Wednesday, March 01, 2017

The Pinching of March The Cenozoic Era:The Paleogene Period

At the dawn of the Paleogene—the beginning of the Cenozoic era—dinosaurs, pterosaurs, and giant marine reptiles were conspicuously absent from the face of the Earth. Rodent-size (and perhaps larger) mammals emerged from the shadow of the night, suddenly free to fill the void. Over the next 42 million years, they grew in size, number, and diversity. As the period came to a close, life-forms still common today filled the seas, dominated the land, and had taken to the air.

During the Paleogene the continents drifted farther apart, heading toward their modern positions. Oceans widened the gaps, Europe severed its last ties with North America, and Australia and Antarctica finally parted ways. As the climate significantly cooled and dried, sea levels continued to drop from late Cretaceous levels, draining most interior seaways.

The cooling and drying trend began in earnest following a sudden temperature spike about 55 million years ago. Sea surface temperatures rose between 9 and 14 degrees Fahrenheit (5 and 8 degrees Celsius) over a period of a few thousand years, killing off numerous single-celled marine organisms called foraminifera, along with some other invertebrates. This event also profoundly affected northern forests, previously full of deciduous hardwoods with sequoias and pines. The new, more humid subtropical conditions nurtured abundant palms and guavas.

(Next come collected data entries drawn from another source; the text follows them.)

Relaxed point defects in AlZnPS (Pca21)

Each is one defect in a periodic cell, named by the atoms that it adds and removes. Nearby atoms may have rearranged, and its site needn't be the most stable one. Unless it was free, the lattice is the bulk crystal's, which may come from another functional.

One interstitial S atom (Al16P16S17Zn16, charge -2), loosely relaxed in r2SCAN:
65
Lattice="-6.6464 -7.6479 6.3059 6.6464 -7.6479 6.3059 -6.6464 7.6479 6.3059" pbc="T T T"
Al -0.446 -0.956 3.09
Zn 2.602 -3.115 3.366
P -0.563 -0.945 5.447
S -0.513 -4.704 5.49
S -3.844 -2.856 5.542
P -3.859 0.971 5.527
Al -6.106 -6.691 6.239
Al -6.11 0.946 6.235
Zn -6.107 -2.743 6.253
Al -2.768 -0.95 6.279
Zn -6.078 4.859 6.305
Al 0.382 -6.691 6.393
Zn -2.765 -4.893 6.385
Zn 3.869 -4.918 6.375
Zn 0.525 -2.785 6.356
Zn -2.775 2.836 6.363
S -1.748 -6.854 7.644
P 3.996 -8.597 8.634
P -5.94 -6.702 8.59
S -6.111 -2.838 8.645
P -2.734 -0.939 8.63
P -6.075 0.95 8.595
S 0.505 -10.447 8.708
P 0.85 -6.647 8.726
S 3.987 -4.744 8.748
S 0.542 -2.847 8.729
S -2.791 2.776 8.745
S -6.19 4.698 8.683
P -2.97 -9.049 8.78
S -2.88 -4.521 8.845
Al -3.628 -6.785 9.234
Al -0.697 -8.447 9.258
Zn -0.539 -4.864 9.448
Al -7.199 -0.956 9.384
Al -0.534 -0.922 9.416
Zn 2.763 -10.395 9.467
Al 2.988 -6.671 9.503
Zn -7.054 -4.85 9.462
Al -3.88 0.907 9.456
Zn -7.264 2.759 9.456
Zn -3.931 -2.664 9.582
P -0.606 -8.563 11.679
P -3.876 -6.702 11.662
P -7.233 -1.001 11.703
P -10.6 0.945 11.697
P -0.603 -0.946 11.767
P -3.995 0.955 11.807
S -0.54 -12.407 11.851
S -7.158 -4.766 11.85
S -0.524 -4.762 11.864
S -10.49 -2.869 11.858
S -3.853 -2.847 11.937
S -3.872 -10.586 12.003
Al -2.786 -8.591 12.53
Al -6.069 -6.689 12.511
Zn -2.782 -4.88 12.603
Zn -6.109 -2.779 12.644
Al -2.804 -0.902 12.593
Al -9.403 -0.904 12.739
P -2.755 -8.597 14.885
P -6.084 -6.667 14.868
S -2.854 -4.774 14.988
Al -3.902 -6.711 15.685
Zn -3.838 -10.443 15.804
Zn -7.17 -4.803 15.768

One interstitial S atom (Al16P16S17Zn16, charge -1, atomic moments summing to 0.6 μB), loosely relaxed in r2SCAN:
65
Lattice="-6.6464 -7.6479 6.3059 6.6464 -7.6479 6.3059 -6.6464 7.6479 6.3059" pbc="T T T"
Al -0.468 -0.949 3.095
Zn 2.563 -3.142 3.352
P -0.56 -0.957 5.446
S -3.848 -2.847 5.544
P -3.874 0.973 5.49
S -0.544 -4.771 5.565
Al -6.099 -6.694 6.234
Al -6.11 0.958 6.237
Al 0.496 -6.714 6.344
Zn -6.105 -2.748 6.277
Al -2.769 -0.935 6.26
Zn -2.772 2.825 6.329
Zn -6.084 4.845 6.3
Zn 3.889 -4.893 6.367
Zn -2.816 -4.846 6.414
Zn 0.511 -2.807 6.356
S -1.907 -6.973 7.88
P 3.982 -8.597 8.622
P -5.969 -6.7 8.587
P -2.72 -0.909 8.607
P -6.066 0.96 8.602
S 0.534 -10.475 8.704
P -2.911 -9.08 8.706
P 0.803 -6.649 8.691
S 3.98 -4.736 8.732
S -6.112 -2.82 8.667
S 0.548 -2.846 8.72
S -2.779 2.813 8.719
S -6.194 4.704 8.694
S -2.876 -4.485 8.82
Al -0.625 -8.518 9.311
Al -3.712 -6.74 9.297
Zn -0.546 -4.841 9.446
Al -7.199 -0.936 9.403
Al -0.525 -0.92 9.409
Al -3.864 0.929 9.428
Zn 2.779 -10.4 9.472
Al 2.96 -6.663 9.458
Zn -7.064 -4.834 9.464
Zn -7.262 2.743 9.501
Zn -3.922 -2.622 9.561
P -0.599 -8.569 11.699
P -3.876 -6.7 11.684
P -7.237 -0.976 11.742
P -10.573 0.957 11.724
S -0.527 -12.405 11.848
S -7.156 -4.764 11.847
S -10.503 -2.889 11.824
P -0.583 -0.952 11.761
P -3.935 0.964 11.78
S -0.531 -4.762 11.853
S -3.853 -2.843 11.918
S -3.875 -10.571 11.961
Al -2.781 -8.589 12.537
Al -6.078 -6.694 12.518
Zn -2.781 -4.862 12.605
Zn -6.106 -2.782 12.639
Al -2.781 -0.915 12.581
Al -9.438 -0.957 12.663
P -2.749 -8.587 14.891
P -6.066 -6.669 14.874
S -2.833 -4.763 14.994
Al -3.884 -6.697 15.698
Zn -3.838 -10.439 15.777
Zn -7.158 -4.815 15.771

One interstitial P atom (Al16P17S16Zn16, charge +1), relaxed in r2SCAN:
65
Lattice="-6.6464 -7.6479 6.3059 6.6464 -7.6479 6.3059 -6.6464 7.6479 6.3059" pbc="T T T"
Al -0.685 -1.345 3.098
P -0.576 -0.961 5.419
P 2.715 -6.665 5.5
P -3.912 0.957 5.526
S -0.511 -4.757 5.625
S -3.87 -2.853 5.625
Al -5.963 -6.31 6.044
Al 0.512 -6.706 6.305
Al -2.759 -0.935 6.316
Al -6.122 0.94 6.304
Zn -2.746 -4.796 6.369
Zn 3.808 -4.822 6.369
Zn 0.552 -2.763 6.371
Zn -6.118 -2.728 6.396
Zn -2.806 2.812 6.353
Zn -6.09 4.714 6.393
P -5.92 -8.142 7.746
P -5.814 -6.063 8.375
P -6.053 0.87 8.647
S 0.493 -10.506 8.703
P -2.794 -8.579 8.657
P 3.798 -8.641 8.677
P 0.578 -6.688 8.65
S 3.796 -4.774 8.742
S -2.662 -4.661 8.736
P -2.676 -0.926 8.7
S -2.828 2.889 8.717
S -6.11 -2.856 8.761
S 0.555 -2.823 8.774
S -6.139 4.417 8.786
Al -0.563 -8.579 9.439
Al -3.734 -6.555 9.406
Zn -3.908 -10.454 9.524
Al 2.758 -6.707 9.49
Zn -0.467 -4.819 9.517
Zn -3.857 -2.756 9.511
Al -7.199 -0.966 9.465
Al -0.458 -0.895 9.49
Al -3.86 0.957 9.457
Zn 2.696 -10.479 9.552
Zn -7.32 -4.776 9.562
Zn -7.264 2.575 9.595
P -10.44 1.029 11.68
S -0.632 -12.26 11.765
P -0.595 -8.578 11.78
P -3.921 -6.659 11.751
P -7.282 -0.949 11.813
S -3.871 -10.497 11.892
S -7.199 -4.755 11.899
S -0.553 -4.79 11.882
S -10.528 -2.862 11.884
S -3.843 -2.848 11.885
P -0.555 -0.85 12.036
Al -6.12 -6.694 12.544
Al -2.793 -8.571 12.563
Zn -6.103 -2.763 12.64
Al -9.506 -0.923 12.616
Zn -2.803 -4.833 12.651
Al -2.86 -0.909 12.652
P -2.731 -8.608 14.909
P -6.046 -6.66 14.921
S -2.798 -4.744 15.014
Al -3.816 -6.684 15.656
Zn -7.234 -4.816 15.704
Zn -3.86 -10.41 15.817

One interstitial P atom (Al16P17S16Zn16, charge +3), loosely relaxed in r2SCAN:
65
Lattice="-6.6464 -7.6479 6.3059 6.6464 -7.6479 6.3059 -6.6464 7.6479 6.3059" pbc="T T T"
S 0.557 -2.864 2.395
Al -0.576 -0.986 3.078
P -0.584 -1.001 5.42
P -3.874 0.99 5.439
S -0.536 -4.765 5.543
S -3.88 -2.827 5.511
Al -6.152 -6.709 6.187
Al 0.555 -6.68 6.216
Al -2.784 -0.917 6.249
Zn -2.773 -4.8 6.275
Zn 0.519 -2.817 6.347
Al -6.036 1.028 6.284
Zn -2.749 2.822 6.319
Zn -6.061 4.915 6.338
Zn 3.863 -4.882 6.357
Zn -6.012 -3.023 6.376
P -6.222 -6.681 8.538
P 3.884 -8.609 8.579
P 0.603 -6.689 8.584
P -2.728 -0.933 8.585
P -6.049 0.965 8.611
S -2.83 -4.726 8.659
S 3.812 -4.729 8.711
S -6.139 -2.864 8.685
S 0.541 -2.898 8.704
S -2.791 2.905 8.686
P -2.717 -8.561 8.759
Al -0.306 -8.737 9.201
Al -4.081 -6.539 9.241
Zn 2.824 -10.458 9.444
Al 2.818 -6.691 9.403
Al -0.53 -0.975 9.38
Al -7.166 -0.921 9.411
Al -3.841 0.963 9.4
Zn -3.889 -10.487 9.527
Zn -7.262 -4.812 9.46
Zn -0.546 -4.838 9.471
Zn -3.877 -2.738 9.451
Zn -7.16 2.807 9.478
P -1.912 -7.17 10.512
P -0.615 -8.549 11.677
P -3.802 -6.677 11.709
P -0.591 -0.969 11.722
P -3.895 0.965 11.747
S -0.566 -12.416 11.797
S -7.135 -4.787 11.816
S -3.841 -2.876 11.812
P -7.196 -0.957 11.77
P -10.571 1.01 11.767
S -3.877 -10.567 11.874
S -0.49 -4.73 11.856
S -10.446 -2.816 11.931
Al -9.392 -0.856 12.506
Al -2.787 -0.943 12.535
Al -6.217 -6.747 12.557
Zn -6.061 -2.821 12.559
Al -2.856 -8.728 12.664
Zn -2.725 -4.756 12.654
P -6.031 -6.723 14.877
S -6.052 -3.02 14.935
P -2.734 -8.591 14.958
S -2.757 -4.77 15.001
Al -3.845 -6.669 15.714
Zn -7.226 -4.928 15.735
Zn -3.888 -10.422 15.832

One interstitial P atom (Al16P17S16Zn16, charge -1), loosely relaxed in r2SCAN:
65
Lattice="-6.6464 -7.6479 6.3059 6.6464 -7.6479 6.3059 -6.6464 7.6479 6.3059" pbc="T T T"
Al -0.429 -0.991 3.125
S -0.548 -4.705 5.454
S -3.873 -2.84 5.535
P -0.582 -0.937 5.47
P -3.898 1 5.483
Al -6.133 0.982 6.216
Al -6.117 -6.68 6.271
Al 0.452 -6.688 6.271
Zn -2.752 -4.828 6.344
Zn 3.842 -4.846 6.333
Zn 0.521 -2.792 6.323
Zn -6.118 -2.749 6.285
Al -2.799 -0.932 6.259
Zn -2.769 2.836 6.328
Zn -6.116 4.925 6.338
P 1.305 -7.593 8.354
P -0.562 -6.401 8.379
P -2.834 -8.716 8.63
P 4.068 -8.687 8.632
P -6.054 -6.69 8.62
P -2.767 -0.949 8.613
P -6.092 0.964 8.573
S -3 -4.651 8.711
S 3.874 -4.744 8.72
S -6.19 -2.836 8.672
S 0.534 -2.8 8.715
S -2.805 2.845 8.696
S -6.101 4.727 8.692
Al -0.58 -8.598 9.36
Al -3.829 -6.705 9.383
Al -7.237 -0.922 9.387
Al -0.561 -0.907 9.418
Al -3.887 0.957 9.394
Zn -7.243 2.803 9.424
Zn -3.909 -10.531 9.495
Zn 2.697 -10.402 9.455
Al 3.045 -6.741 9.486
Zn -7.163 -4.84 9.488
Zn -3.994 -2.704 9.51
Zn -0.69 -4.551 9.607
P -0.598 -8.559 11.714
P -3.913 -6.659 11.744
P -7.275 -0.958 11.723
P -3.963 1.014 11.731
P -0.622 -0.91 11.763
P -10.557 0.986 11.78
S -0.551 -12.407 11.882
S -3.867 -10.509 11.881
S -7.172 -4.745 11.861
S -0.568 -4.697 11.921
S -10.525 -2.857 11.855
S -3.896 -2.808 11.89
Al -2.796 -8.563 12.538
Al -6.114 -6.677 12.558
Zn -2.844 -4.804 12.643
Al -9.447 -0.929 12.593
Al -2.839 -0.867 12.602
Zn -6.135 -2.733 12.703
P -2.778 -8.582 14.891
P -6.073 -6.701 14.91
S -2.849 -4.764 15.008
S -6.214 -3.016 15.051
Al -3.884 -6.692 15.73
Zn -3.864 -10.416 15.804
Zn -7.233 -4.932 15.812

One interstitial P atom (Al16P17S16Zn16, charge -3), relaxed in r2SCAN:
65
Lattice="-6.6464 -7.6479 6.3059 6.6464 -7.6479 6.3059 -6.6464 7.6479 6.3059" pbc="T T T"
Al -0.55 -1.012 3.167
S 0.992 -5.035 4.419
P -0.589 -0.964 5.523
P -3.836 0.966 5.488
S -3.962 -2.825 5.633
Al -6.11 0.897 6.034
Al 0.58 -6.483 6.237
Zn -6.04 4.82 6.195
Al -6.166 -6.734 6.328
Zn 3.812 -4.884 6.378
Zn 0.479 -2.857 6.394
Zn -6.177 -2.771 6.414
Al -2.794 -0.953 6.377
Zn -2.75 2.791 6.414
Zn -3.001 -4.823 6.483
P -0.8 -4.69 6.768
P -6.072 0.77 8.314
S -6.098 4.858 8.541
S 0.49 -10.562 8.735
P 3.913 -8.692 8.732
P -2.79 -8.577 8.656
P 0.673 -6.837 8.706
P -6.167 -6.729 8.679
P -2.825 -0.845 8.725
S 3.821 -4.763 8.776
S -6.216 -2.871 8.779
S -2.795 2.907 8.764
S -3.178 -4.754 8.946
S 0.629 -2.707 8.911
Zn -0.62 -4.864 9.098
Zn -7.155 2.706 9.07
Al -0.566 -8.622 9.42
Al -7.209 -0.9 9.433
Al 2.822 -6.754 9.469
Al -3.99 -6.733 9.525
Zn -7.234 -4.859 9.542
Al -0.599 -0.907 9.48
Zn -3.921 -10.457 9.554
Zn 2.716 -10.469 9.571
Zn -3.955 -2.684 9.59
Al -4.125 1.159 9.625
P -0.653 -8.658 11.738
S -0.539 -4.785 11.74
P -0.577 -0.986 11.815
P -7.199 -0.84 11.791
P -10.635 0.962 11.814
S -0.55 -12.425 11.941
P -3.955 -6.726 11.866
S -7.157 -4.744 11.917
S -10.393 -2.865 11.927
S -3.826 -10.48 11.963
S -3.871 -2.899 11.969
P -3.77 0.785 11.951
Al -2.793 -8.588 12.648
Al -6.152 -6.705 12.637
Zn -2.753 -4.884 12.612
Al -9.403 -0.873 12.613
Zn -6.131 -2.713 12.659
Al -2.706 -1.063 12.713
P -2.754 -8.56 14.986
P -6.112 -6.655 14.982
S -2.82 -4.779 15.046
Al -3.91 -6.691 15.776
Zn -3.834 -10.387 15.884
Zn -7.238 -4.844 15.863

One interstitial P atom (Al16P17S16Zn16, charge +2, atomic moments summing to 0.5 μB), relaxed in r2SCAN:
65
Lattice="-6.6464 -7.6479 6.3059 6.6464 -7.6479 6.3059 -6.6464 7.6479 6.3059" pbc="T T T"
S 0.545 -2.871 2.385
Al -0.561 -0.978 3.085
P -0.583 -0.986 5.429
P -3.862 1.001 5.43
S -0.526 -4.766 5.536
S -3.86 -2.838 5.514
Al -6.139 -6.707 6.197
Al 0.572 -6.678 6.209
Al -2.783 -0.919 6.238
Zn 3.865 -4.857 6.34
Zn -2.769 -4.8 6.269
Al -6.031 1.01 6.266
Zn -2.763 2.843 6.308
Zn -6.087 4.883 6.317
Zn -6.04 -2.945 6.352
Zn 0.52 -2.809 6.35
P -6.196 -6.676 8.548
P 3.897 -8.605 8.58
P 0.631 -6.673 8.56
S -2.817 -4.713 8.646
P -2.727 -0.935 8.578
P -6.043 0.965 8.602
P -2.74 -8.597 8.733
S 3.836 -4.727 8.699
S -6.124 -2.868 8.691
S 0.525 -2.914 8.71
S -2.787 2.901 8.682
Al -0.287 -8.684 9.252
Al -4.05 -6.515 9.272
Zn 2.825 -10.454 9.45
Al 2.827 -6.681 9.389
Zn -3.87 -2.74 9.449
Al -0.53 -0.978 9.381
Al -7.167 -0.928 9.399
Al -3.835 0.961 9.389
Zn -3.899 -10.497 9.509
Zn -0.579 -4.906 9.483
Zn -7.241 -4.81 9.466
Zn -7.162 2.801 9.473
P -2.078 -7.444 10.579
P -0.481 -8.616 11.747
P -0.581 -0.966 11.725
P -3.882 0.977 11.733
S -0.552 -12.421 11.817
P -3.922 -6.616 11.755
S -7.162 -4.765 11.83
S -3.833 -2.855 11.816
P -7.197 -0.948 11.762
P -10.56 1.003 11.759
S -3.87 -10.538 11.864
S -0.505 -4.755 11.851
S -10.466 -2.807 11.91
Al -9.393 -0.866 12.516
Al -2.776 -0.927 12.535
Al -2.832 -8.68 12.624
Al -6.213 -6.72 12.568
Zn -2.74 -4.766 12.641
Zn -6.06 -2.808 12.566
P -2.738 -8.599 14.939
P -6.05 -6.712 14.898
S -6.058 -2.985 14.945
S -2.76 -4.768 14.998
Al -3.849 -6.675 15.702
Zn -3.895 -10.429 15.81
Zn -7.217 -4.903 15.76

One interstitial P atom (Al16P17S16Zn16, charge -2, atomic moments summing to 0.5 μB), relaxed in r2SCAN:
65
Lattice="-6.6464 -7.6479 6.3059 6.6464 -7.6479 6.3059 -6.6464 7.6479 6.3059" pbc="T T T"
Al -0.54 -0.987 3.163
S 0.714 -5.077 4.518
P -0.598 -0.936 5.521
P -3.848 0.966 5.486
S -3.953 -2.823 5.621
Al -6.105 0.895 6.071
Zn -6.059 4.82 6.229
Al -6.151 -6.71 6.332
Al 0.57 -6.597 6.303
Zn 3.813 -4.88 6.374
Zn -2.922 -4.816 6.38
Zn -6.168 -2.778 6.417
Al -2.8 -0.944 6.366
Zn -2.773 2.781 6.441
Zn 0.533 -2.716 6.491
P -0.695 -4.633 6.596
P -6.062 0.796 8.359
S -6.119 4.839 8.576
S 0.49 -10.559 8.743
P 3.915 -8.668 8.714
P -2.785 -8.589 8.653
P 0.645 -6.823 8.72
P -6.125 -6.7 8.683
P -2.814 -0.862 8.717
S 3.824 -4.765 8.763
S -6.181 -2.884 8.784
S -2.837 2.902 8.805
S -3.007 -4.758 8.863
S 0.61 -2.729 8.931
Zn -7.233 2.709 9.026
Zn -0.578 -4.848 9.142
Al -0.575 -8.638 9.441
Al -7.202 -0.913 9.435
Zn -3.943 -10.432 9.547
Al -3.932 -6.713 9.499
Al 2.821 -6.74 9.468
Al -0.6 -0.894 9.498
Zn 2.722 -10.449 9.562
Zn -7.234 -4.855 9.551
Zn -3.917 -2.725 9.562
Al -4.078 1.082 9.605
P -0.652 -8.657 11.759
P -3.95 -6.714 11.843
S -0.534 -4.792 11.771
P -0.568 -0.97 11.829
P -7.216 -0.881 11.796
P -10.616 0.961 11.808
S -0.556 -12.418 11.94
S -7.182 -4.74 11.929
S -10.419 -2.879 11.941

Land mammals responded in kind, radiating and diversifying into many new forms.

As the climate cooled and dried following the warming, forests gave way to open woodlands and grasslands in the northern hemisphere and started to support thundering herds of grazing mammals.

Fish filled in the oceans, food to fuel sharks, which were fast ruling the waters in the absence of the giant mosasaurs and plesiosaurs of the Cretaceous. Squid and other soft-bodied cephalopods replaced their shelled relatives, which once filled the middle rung on the food chain. Sea snails and bivalves that were similar to modern forms lurked on the ocean bottom. New types of foraminifera and sea urchins replaced those that had died off in earlier mass extinctions.